Student: Alexander Perruci, graduate student in Aerospace Engineering, Iowa State University
Faculty Advisor: Dr. Dae-Young Lee
Extended Target Tracking via LiDAR for Spacecraft Relative Navigation
My current work is concerned with Light Detection and Ranging (LiDAR) sensing for spacecraft rendezvous maneuvers. Although LiDAR has been used in spacecraft relative navigation for decades, existing methods require target-mounted reflectors to identify and track the target. In many cases, such as spacecraft debris removal, on-orbit servicing, and asteroid rendezvous, navigational aids may be unavailable. An improved image processing algorithm is needed to enable LiDAR-based navigation in these situations. Extended target tracking (ETT), defined as the estimation of the extent and kinematics of one or more objects in a surveillance region based on sparse sets of sensor measurements collected over time, has the potential to supply navigational information for spacecraft. Multiple researchers have developed ETT algorithms for autonomous driving, but cars are constrained to 3 degrees of freedom.

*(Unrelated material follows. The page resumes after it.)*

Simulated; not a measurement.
{"formula": "Mg3Fe3(PO4)4", "space_group": "P1", "property": "Bader charges", "method": {"name": "r²SCAN+U (U = 2.5 eV on Fe), with Bader's analysis of the density", "program": "our DFT code", "known_error": "In our tests on over 100 crystals, our DFT code's and VASP's mean charges of an element differed by 0.01 e in the median, and by about 0.3 e at most, in perchlorates, where our DFT code's match a calculation with all the electrons."}, "notes": ["Sites are numbered by element in the order of the structure's list, and are given only where an element's atoms differ by 0.05 e or more.", "A Bader charge is not an oxidation state: in a salt it's usually smaller, and in an alloy it also counts how the atoms share the space.", "Our own script averages the atoms' charges, and gives any maximum of the density on a bond between two like atoms of a non-metal or metalloid to those atoms.", "The remaining notes are on the crystal's structure and ground state.", "In our tests on oxides, the gap in r²SCAN with a U missed measured ones by 0.5 eV on average, and was about as often too wide as too narrow.", "r²SCAN+U can choose the wrong magnetic order, or give one to a crystal that really has none."], "caution": "The crystal's structure or ground state is in some doubt; see the notes after the results.", "values": {"mean_charges_e": {"Mg": 1.78, "Fe": 1.5, "P": 3.89, "O": -1.59}, "charges_of_unlike_sites_e": {"O1": -1.57, "O2": -1.59, "O3": -1.6, "O4": -1.58, "O5": -1.58, "O6": -1.64, "O7": -1.63, "O8": -1.54, "O9": -1.54, "O10": -1.57, "O11": -1.6, "O12": -1.58, "O13": -1.64, "O14": -1.6, "O15": -1.57, "O16": -1.59}, "mean_basin_volumes_Å3": {"Mg": 4.9, "Fe": 11.5, "P": 2.8, "O": 16.1}}, "structure": {"cell": {"a": 5.141, "b": 7.62, "c": 8.31, "alpha": 90.2, "beta": 90.29, "gamma": 94.63}, "sites": [["Mg", "1a", 0, 0, 0], ["Mg", "1a", 0.0946, 0.1108, 0.6477], ["Mg", "1a", 0.503, 0.4981, 0.5016], ["Fe", "1a", 0.4134, 0.377, 0.1477], ["Fe", "1a", 0.5943, 0.6167, 0.8557], ["Fe", "1a", 0.9155, 0.8812, 0.3553], ["P", "1a", 0.0415, 0.6985, 0.6935], ["P", "1a", 0.4651, 0.7986, 0.1927], ["P", "1a", 0.5381, 0.1983, 0.8059], ["P", "1a", 0.9672, 0.2989, 0.3121], ["O", "1a", 0.0483, 0.2378, 0.1423], ["O", "1a", 0.0621, 0.8596, 0.5821], ["O", "1a", 0.1823, 0.4389, 0.3639], ["O", "1a", 0.2008, 0.8801, 0.1949], ["O", "1a", 0.3067, 0.6189, 0.6949], ["O", "1a", 0.3148, 0.0645, 0.8587], ["O", "1a", 0.4469, 0.2593, 0.6385], ["O", "1a", 0.4419, 0.6381, 0.0792], ["O", "1a", 0.5633, 0.3557, 0.9238], ["O", "1a", 0.5517, 0.7422, 0.363], ["O", "1a", 0.6812, 0.9345, 0.1361], ["O", "1a", 0.7001, 0.3762, 0.3096], ["O", "1a", 0.8011, 0.1165, 0.8016], ["O", "1a", 0.8254, 0.5621, 0.6365], ["O", "1a", 0.958, 0.7555, 0.8642], ["O", "1a", 0.9537, 0.1434, 0.4302]], "relaxed_in": "r²SCAN+U (U = 2.5 eV on Fe)", "starting_structure": "a calculated one from the Materials Project"}, "ground_state": {"method": "r²SCAN+U", "program": "our DFT code", "energy_above_hull_meV_per_atom": 7, "magnetic_order": "ferrimagnetic", "kind_of_order_is_decided_in_this_method": false}, "notes_on_the_results": {"notes": ["The remaining notes are on the crystal's structure and ground state.", "The magnetic order is undecided, since the lowest states are too close to rank with confidence."]}, "run_times": {"this_property": ["Our DFT code, r²SCAN+U single point with Bader charges (26 atoms, 144 k-points, spin-polarised): 2.6 min on 16 vCPUs (AMD EPYC)."]}}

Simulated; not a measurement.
{"formula": "Fr3Al2H9", "space_group": "P6_3/mmc", "property": "spin–orbit splittings at the band edges", "method": {"name": "r²SCAN with spin–orbit coupling", "program": "dft", "known_error": "In our tests on 11 semiconductors with no atom heavier than tellurium, r²SCAN's split-off energies were typically 5% under the measured ones (in Carrier and Wei, arXiv:cond-mat/0403409), while its gaps are usually too narrow, and its spin splittings have had only one test against measurement (Sakano et al., arXiv:1205.3005)."}, "notes": ["The bands, and so the gap, were made self-consistent with spin–orbit coupling, with no atom moved.", "The crystal has an inversion, which with time reversal keeps every level twofold, so no band's spins are split.", "Coordinates of k are in the reciprocal axes of the conventional cell.", "The remaining notes are on the crystal's structure and ground state.", "Nearly all the compounds of Fr from which the hull is built are copies of like elements' compounds, so a missing competing phase is likelier than usual.", "The gap in r²SCAN is typically 20 to 30% too narrow, by our tests."], "structure": {"cell": {"a": 6.409, "c": 14.974}, "sites": [["Fr", "2b", 0, 0, 0.25], ["Fr", "4f", "1/3", "2/3", 0.0836], ["Al", "4f", "1/3", "2/3", 0.6635], ["H", "6h", 0.5473, 0.0946, 0.25], ["H", "12k", 0.2011, 0.4022, 0.6082]], "relaxed_in": "r²SCAN", "starting_structure": "a guess, made by putting other elements into another crystal's structure, with its cell estimated from like compounds, by learned potentials and a fit to DFT's volumes"}, "values": {"r²SCAN_gap_without_the_coupling_eV": 3.56, "r²SCAN_gap_with_the_coupling_eV": 3.56, "valence_top_at": "M", "conduction_bottom_at": "near k = (0, 0, 0.46)", "valence_spin_splitting_meV": 0, "valence_spin_splitting_coefficient_α_eV_Å": 0, "conduction_spin_splitting_meV": 0, "conduction_spin_splitting_coefficient_α_eV_Å": 0}, "ground_state": {"method": "r²SCAN", "program": "dft", "energy_above_hull_meV_per_atom": 0, "magnetic_order": "none"}, "notes_on_the_results": {"notes": ["Without the coupling, neither edge is a threefold level that lies clear of the other bands, so no split-off energy is given."]}, "run_times": {"this_property": ["r²SCAN+SOC single point with band energies (28 atoms, 32 k-points, with a search for the band edges over many further k-points): 6.7 min on 16 vCPUs (Intel Xeon)."]}}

This project seeks to develop a novel 6-degree-of-freedom ETT algorithm for spacecraft relative navigation. The resulting technology will extract more navigational information from on-orbit LiDAR measurements than previously possible by tracking the shape, pose, and kinematics of target satellites in 3D.
The first step of this project was to generate synthetic LiDAR data by simulating a spacecraft rendezvous scenario. Currently, I am adapting an established ETT algorithm to track the simulated spacecraft. This research is in response to NASA Technology Area 5.4.3: Sensors and Vision Processing Systems. It is directly applicable to the NASA Space Operations Mission Directorate, enhancing rendezvous maneuvers in space transportation and making exploration safer with detailed space debris information. This work will also contribute to the NASA Space Technology Mission Directorate, as it applies to navigation in orbit around the Moon or Mars.